Some of the early classifications come from the Arthaśâstra and Jain Angas. In the Arthaśâstra (3rd Century BCE), the author classified systems into two groups – Trayi (the Veda) and Anvikshiki (logic). The former consisted of a faith based system built on scriptural authority. The latter was a group of three logic based systems, consisting of Lokâyata, Sânkhya and Yoga. Some scholars have argued that Yoga in the Arthaśâstra actually means Nyâya. Another early age classification is found in the Jain Angas which enumerate Vaiseśika, Buddhism, Kapila, Lokâyata and Shastitantra. As Shastitantra and Kapila are both associated with Sânkhya, it is likely that they were distinct schools back then, possibly the two flavors of theistic Sânkhya and atheistic Sânkhya, a topic covered in some detail by Dasgupta. This classificiation in the Jain Angas appears to be quite ancient as by the time of Ishvara Krishna (2nd century CE or earlier), the Shashti Tantra was seen as a text belonging to Kapila’s school of Sânkhya.

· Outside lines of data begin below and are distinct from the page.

First-principles data

a fit to the RPA's screening (on r2SCAN's bands) gives zinc-blende ZnSe a range-separation parameter of 1.22 Å⁻¹.
a fit to the RPA's screening (on r2SCAN's bands) predicts that BeAl2O4 [R32, rhombohedral] has a range-separation parameter of 1.31 Å⁻¹.
a fit to the RPA's screening (on r2SCAN's bands) predicts that KCaICl2 [Cmcm, orthorhombic] has a range-separation parameter of 1.24 Å⁻¹.
a fit to the RPA's screening (on r2SCAN's bands) predicts that Cd2GeSiAs4 [I-4, tetragonal] has a range-separation parameter of 1.19 Å⁻¹.
a fit to the RPA's screening (on r2SCAN's bands) predicts that Ga4SbAs2P [I-42m, tetragonal] has a range-separation parameter of 1.19 Å⁻¹.
a fit to the RPA's screening (on r2SCAN's bands) predicts that CdGaSbS4 [I-4, tetragonal] has a range-separation parameter of 1.22 Å⁻¹.
a fit to the RPA's screening (on r2SCAN's bands) gives Zn2GeSiAs4 [P222_1, orthorhombic] a range-separation parameter of 1.21 Å⁻¹.
a fit to the RPA's screening (on r2SCAN's bands) gives LiSrSb [Pnma] a range-separation parameter of 1.14 Å⁻¹.
a fit to the RPA's screening (on r2SCAN's bands) predicts that MgGa2Te4 [I-4, tetragonal] has a range-separation parameter of 1.13 Å⁻¹.
a fit to the RPA's screening (on r2SCAN's bands) gives InGaS3 [Cmc2_1, orthorhombic] a range-separation parameter of 1.26 Å⁻¹.
a fit to the RPA's screening (on r2SCAN's bands) gives CdInAlTe4 [I-4] a range-separation parameter of 1.14 Å⁻¹.
a fit to the RPA's screening (on r2SCAN's bands) gives Cs2(NO2)Cl [Pmm2, orthorhombic] a range-separation parameter of 1.30 Å⁻¹.
a fit to the RPA's screening (on r2SCAN's bands) gives LiCaP [Pnma] a range-separation parameter of 1.22 Å⁻¹.
a fit to the RPA's screening (on r2SCAN's bands) gives tetragonal BiOCl [P4/nmm, tetragonal] a range-separation parameter of 1.32 Å⁻¹.
a fit to the RPA's screening (on r2SCAN's bands) predicts that PbGe2S3 [P2_1/c, monoclinic] has a range-separation parameter of 1.23 Å⁻¹.
a fit to the RPA's screening (on r2SCAN's bands) predicts that Li2AgBiSe3 [Cc] has a range-separation parameter of 1.18 Å⁻¹.
a fit to the RPA's screening (on r2SCAN's bands) gives NaCl-type LiH a range-separation parameter of 1.17 Å⁻¹.
a fit to the RPA's screening (on r2SCAN's bands) gives Ga3S4 [Pnnm, orthorhombic] a range-separation parameter of 1.23 Å⁻¹.
a fit to the RPA's screening (on r2SCAN's bands) gives defect chalcopyrite CdGa2Se4 a range-separation parameter of 1.20 Å⁻¹.
a fit to the RPA's screening (on r2SCAN's bands) predicts that Ge2TeSe [Cm, monoclinic] has a range-separation parameter of 1.22 Å⁻¹.
a fit to the RPA's screening (on r2SCAN's bands) predicts that RbCO2Cl [C2/m, monoclinic] has a range-separation parameter of 1.24 Å⁻¹.
a fit to the RPA's screening (on r2SCAN's bands) gives CaAl2P2 [P63/mmc] a range-separation parameter of 1.21 Å⁻¹.
a fit to the RPA's screening (on r2SCAN's bands) predicts that Cd7In2Te10 [C2, monoclinic] has a range-separation parameter of 1.12 Å⁻¹.
a fit to the RPA's screening (on r2SCAN's bands) predicts that KICl4 [I4/mcm, tetragonal] has a range-separation parameter of 1.19 Å⁻¹.
a fit to the RPA's screening (on r2SCAN's bands) gives CaMg2N2 [P-3m1, trigonal] a range-separation parameter of 1.32 Å⁻¹.
a fit to the RPA's screening (on r2SCAN's bands) predicts that Li2CaO2 [P-3m1] has a range-separation parameter of 1.42 Å⁻¹.
a fit to the RPA's screening (on r2SCAN's bands) gives MgIn2Te4 [I-4, tetragonal] a range-separation parameter of 1.12 Å⁻¹.
a fit to the RPA's screening (on r2SCAN's bands) gives AlSbO4 [Cmmm, orthorhombic] a range-separation parameter of 1.49 Å⁻¹.
a fit to the RPA's screening (on r2SCAN's bands) predicts that AlS [P6_3/mmc, hexagonal] has a range-separation parameter of 1.20 Å⁻¹.
a fit to the RPA's screening (on r2SCAN's bands) gives Na3AsS4 [I-43m, cubic] a range-separation parameter of 1.19 Å⁻¹.
a fit to the RPA's screening (on r2SCAN's bands) predicts that PbBrCl3 [P2_1/m, monoclinic] has a range-separation parameter of 1.19 Å⁻¹.
a fit to the RPA's screening (on r2SCAN's bands) gives Na2Ga2S3 [C2/m, monoclinic] a range-separation parameter of 1.19 Å⁻¹.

In modern times, the most well known classification of Darśanas (philosophies) is the set of six âstika Darśanas – Sânkhya, Yoga, Nyâya, Vaiseśika, Mimâmsa and Vedânta. Lokâyata has commonly been classified as one of the Nâstika Darśanas, along with Buddhism and Jainism.
However, there have been different classifications of Darśanas by different authors over the centuries and the presently accepted scheme is relatively recent. The first known classification is by Bhâvaviveka, a Buddhist (5th Century CE). Along with Madhyamika (his school), he lists the following six – Hinayana Buddhism, Yogachara Buddhism, Vaiseśika, Sânkhya, Vedânta and Mimâmsa. The Buddhist text Manimekalai (in tamil) also from the same time, lists the following six – Lokâyata, Buddhism, Sânkhya, Nyâya, Vaiseśika and Mimâmsa.

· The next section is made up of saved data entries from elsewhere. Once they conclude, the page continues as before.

When hexagonal WSnS3Te (P-6m2) is calculated with PBE+D3(BJ), the formation energy is -0.44 eV/atom.

We ran LDA on cubic PdNiSi (F-43m) and found that its formation energy is -0.20 eV/atom.

When rhombohedral LiAlC2O6 (R-3) is calculated with MACE-MPA-0 (machine-learned potential), the formation energy is -2.11 eV/atom.

We ran PBEsol on tetragonal Cu2CdSiSe4 (I-4) and found that its formation energy is -0.35 eV/atom.

When tetragonal Fe2PtPd (P4/mmm) is calculated with PBE, the formation energy is -0.19 eV/atom.

When monoclinic Cu3Ga2AlO6 (C2/m) is calculated with PBE, the formation energy is -1.57 eV/atom.

When BaBiO2I (Cmcm) is calculated with PBE+D4, the formation energy is -1.98 eV/atom.

When tetragonal CSi9 (I-4) is calculated with PBEsol, the formation energy is 0.05 eV/atom.

We ran MACE-MPA-0 (machine-learned potential) on tetragonal PdCoNi6 (P4/mmm) and found that its formation energy is 0.02 eV/atom.

When cubic MgZnSc4O8 (F-43m) is calculated with PBE, the formation energy is -3.10 eV/atom.

We ran PBE on orthorhombic MnFe2Pt2Pd7 (Pmm2) and found that its formation energy is -0.17 eV/atom.

When rhombohedral Zn2AsBr (R3m) is calculated with LDA, the formation energy is -0.32 eV/atom.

The Jain scholar Haribhadra Suri (8th Century CE) presented.the following six fold classification – Buddhism, Nyâya, Sânkhya, Jaina, Vaiseśika and Mimâmsa. Some Jaina scholars listed Lokâyata as a seventh school. The famed Nyâya scholar Jayanta Bhatta (9th Century) concurs with Haribhadra Suri, but he replaces Vaiseśika with Lokâyata.

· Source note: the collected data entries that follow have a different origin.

Crystal & Case & Theory & Result \\
\hline
gas-phase reaction Hf(N(CH3)2)3Cp + SiH3OH → Hf(N(CH3)2)2(OSiH3)Cp + HN(CH3)2 & second reactant: a molecular model of a lone silanol, in its smallest model; surface modeled: silica & ωB97X-D3(BJ) & activation entropy ΔS‡ at 298 K and 1 bar for the singlet pathway from isolated reactants -202.9 J/(mol K); ΔE_ZPE (singlet TS minus separated reactants) 7.8 kJ mol⁻¹ \\
gas-phase abstraction Ru(PhEt)(chd) + CH3 → Ru(cyclo[CH2CHCHCHCHCH])(PhEt) + CH4 & PhEt: ethylbenzene, chd: 1,3-cyclohexadiene & ωB97X-D3(BJ) & ΔS‡(298 K, 1 bar) relative to separated reactants on the doublet surface -150.3 J/(mol K); change in zero-point energy on going from the free reactants to the doublet transition state -2.1 kJ mol⁻¹ \\
gas-phase protolysis SiH3N(CH3)2 + CH3OH → SiH2(N(CH3)2)(OCH3) + H2 & - & ωB97X-D3(BJ) & activation entropy ΔS‡ at 298 K and 1 bar for the singlet pathway from isolated reactants -171.3 J/(mol K); ΔE_ZPE (singlet TS minus separated reactants) -2.4 kJ mol⁻¹ \\
the gas-phase protolysis Al(CH3)2Cl + HI → Al(CH3)2I + HCl & - & ωB97X-D3(BJ) & activation entropy ΔS‡ at 298 K and 1 bar for the singlet pathway from isolated reactants -151.5 J/(mol K); ΔE_ZPE (singlet TS minus separated reactants) -0.7 kJ mol⁻¹ \\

The number six holds a special significance in this context. There are several six-fold classifications, some pairing up schools as Sânkhya/Yoga, Mimâmsa/Vedânta, Nyâya/Vaiseśika and then listing the three Nâstika philosophies Buddhism, Jainism and Lokâyata to bring the total count to six. Notably, the Sarva-darśana-saṅ̇graha (14th Century CE) does not attempt a six fold classification and lists sixteen Darśanas starting with Lokâyata. There is no clear information on how and when the number six became important for classifications. Though there were exceptions, most classifications kept the total count to six, sometimes grouping related systems, to make it possible. The present classification of six orthodox philosophies and three heterodox philosophies appears to have taken precedence, around the seventeenth Century CE.